I've tried the code provided in this tutorial:

from tensorflow.contrib.tensorboard.plugins import projector

LOG_DIR='test_log'

# Create randomly initialized embedding weights which will be trained.
N = 10000 # Number of items (vocab size).
D = 200 # Dimensionality of the embedding.
embedding_var = tf.Variable(tf.random_normal([N,D]), name='word_embedding')

# Format: tensorflow/tensorboard/plugins/projector/projector_config.proto
config = projector.ProjectorConfig()

# You can add multiple embeddings. Here we add only one.
embedding = config.embeddings.add()
embedding.tensor_name = embedding_var.name
# Link this tensor to its metadata file (e.g. labels).
# embedding.metadata_path = os.path.join(LOG_DIR, 'metadata.tsv')

# Use the same LOG_DIR where you stored your checkpoint.
summary_writer = tf.summary.FileWriter(LOG_DIR)

# The next line writes a projector_config.pbtxt in the LOG_DIR. TensorBoard will
# read this file during startup.
projector.visualize_embeddings(summary_writer, config)

While LOG_DIR is an empty folder in the same folder with the notebook file.

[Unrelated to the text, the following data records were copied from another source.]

Calculated properties

AgScInAl (Pmmm), +0.75% uniaxial strain along [010] by rSCAN → average DOS within approximately ±0.2 eV of the Fermi level 0.500 states/eV per atom, ⟨vF⟩ 6.440 10⁵ m/s
AuPdPt₂Mg₄ (R3̄m) by r2SCAN meta-GGA → theoretical band-gap energy 0.00 eV
AuCr₂Se₄ (Fd3̄m) by r2SCAN+rVV10 → enthalpy of formation -0.60 eV per atom
NiMo₃V₄ (P4/mmm) by optB86b-vdW+SOC → theoretical band-gap energy 0.00 eV
Ba2Sr4N3H3 (C2/m) by HSE03 (remark: doubtful) → hole effective mass (harmonic mean over directions) 1.691 mₑ
Ni₂CoFe₃ (C2/m) by DFT (PBEsol) → D_calc 8.839 g/cm^3, mean nearest-neighbour distance 2.464 Å, unit cell dimension a 7.770 Å, b-axis length 3.531 Å, lattice parameter c 4.940 Å, conventional-cell β 107.6 °
Sn₂Zr (I4₁/amd) by DFT (PBEsol) → average DOS within approximately ±0.4 eV of the Fermi level 0.434 states/eV per atom
Ba4CoNi3Ga8 (Cm) by HSEsol → average DOS within approximately ±0.4 eV of the Fermi level 0.497 states/eV per atom
Sr₃GeH₂ (Cmcm) by DFT (PBEsol) → VRH shear modulus G 19.31 GPa, modulus of elasticity (Hill average) 47.67 GPa, VRH Poisson's ratio 0.235, polycrystalline longitudinal sound velocity 3.832 km/s, transverse elastic wave velocity in the polycrystal 2.256 km/s
TiBa₂GeO₆ (P4/mmm) by GW (G0W0 from HSE06) → theoretical smallest valence-to-conduction band gap at the same k-point 4.456 eV, optical transition energy (median) 10.40 eV
Y2Fe17 (R-3m) by MACE-MPA-0 (machine-learned potential) → enthalpy of formation -0.01 eV per atom
C3H6N8 (P-1), at 2 GPa by HSE06+D3(BJ) → mean atomic volume 7.9 Å3/atom; vs observed: C3H6N8 (P-1) at ambient pressure: volume 8.57 Å³/atom (150 K, diffraction)
Ta2WVTe8 (P3m1), -0.8% biaxial strain in the (0001) plane by rev-vdW-DF2 → spin polarization P close to the Fermi level -4.53 %, maximum local spin moment 0.877 μ_B, average in-plane stress (σxx + σyy)/2 (tensile > 0) -1.039 GPa
Re₃TaTi (Fmm2), at 5 GPa by r2SCAN meta-GGA → average DOS within approximately ±0.2 eV of the Fermi level 0.550 states/eV per atom
VNaBr₆ (F4̄3m) by HSE06 hybrid DFT → theoretical smallest valence-to-conduction band gap at the same k-point 1.181 eV, optical transition energy (median) 3.433 eV
In₃KAs₂Se₂ (P4̄m2) by r2SCAN meta-GGA → mean atomic volume 32.0 Å3/atom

Since metadata is not required in embedding visualization, I didn't set embedding.metadata_path .

Then I run the code:

from google.datalab.ml import TensorBoard as tb
tb.start('test_log')

A new page of TensorBoard can be opened, but it says:

No checkpoint was found.

when I switch to Projector view.

But as the code above shows, the data is created randomly, there should not be any checkpoint file.

Furthermore, at the next stage, I need to make an embedding visualization with my own vector data which is not trained by Tensorflow, without any checkpoint file.

When using Projector in a web browser, only a TSV file of vector data is required, it doesn't require any checkpoint file.

So the question is: What is the correct way to make embedding visualization in TensorBoard Projector from Google Cloud DataLab, with only a dataset of vector?

Thanks.

1
does this work in Jupyter? (you can access Jupyter on GCP via AI Platform | Notebooks?) - Lak
@Lak I've just tried in JupyterLab in AI Hub, after running %tensorboard --logdir "test_log" I got "Launching TensorBoard..." then just "<IPython.lib.display.IFrame at 0x7f07e5887320>". It seems that TensorBoard is launched but I have no idea how to reveal it. - Gong Weigang
Make sure that the logdir is non-empty. Also that you loaded the tensorboard extension. See: tensorflow.org/tensorboard/r2/tensorboard_in_notebooks - Lak
@Lak I'm sure the logdir is non-empty. I tried the tutorial code provided from your link. When I use %tensorboard --logdir logs it keeps the same as above. Then I use notebook.display(port=6006, height=1000) , it shows a big white block but nothing is on it. It seems that the TensorBoard is running (Checked by using notebook.list()) but it cannot be loaded or shown. - Gong Weigang

1 Answers

0
votes

Looking at that tutorial, you need to run the code to periodically save off checkpoints. Those should be the basis for the information showing up in your tensor board.

saver = tf.train.Saver()
saver.save(session, os.path.join(LOG_DIR, "model.ckpt"), step)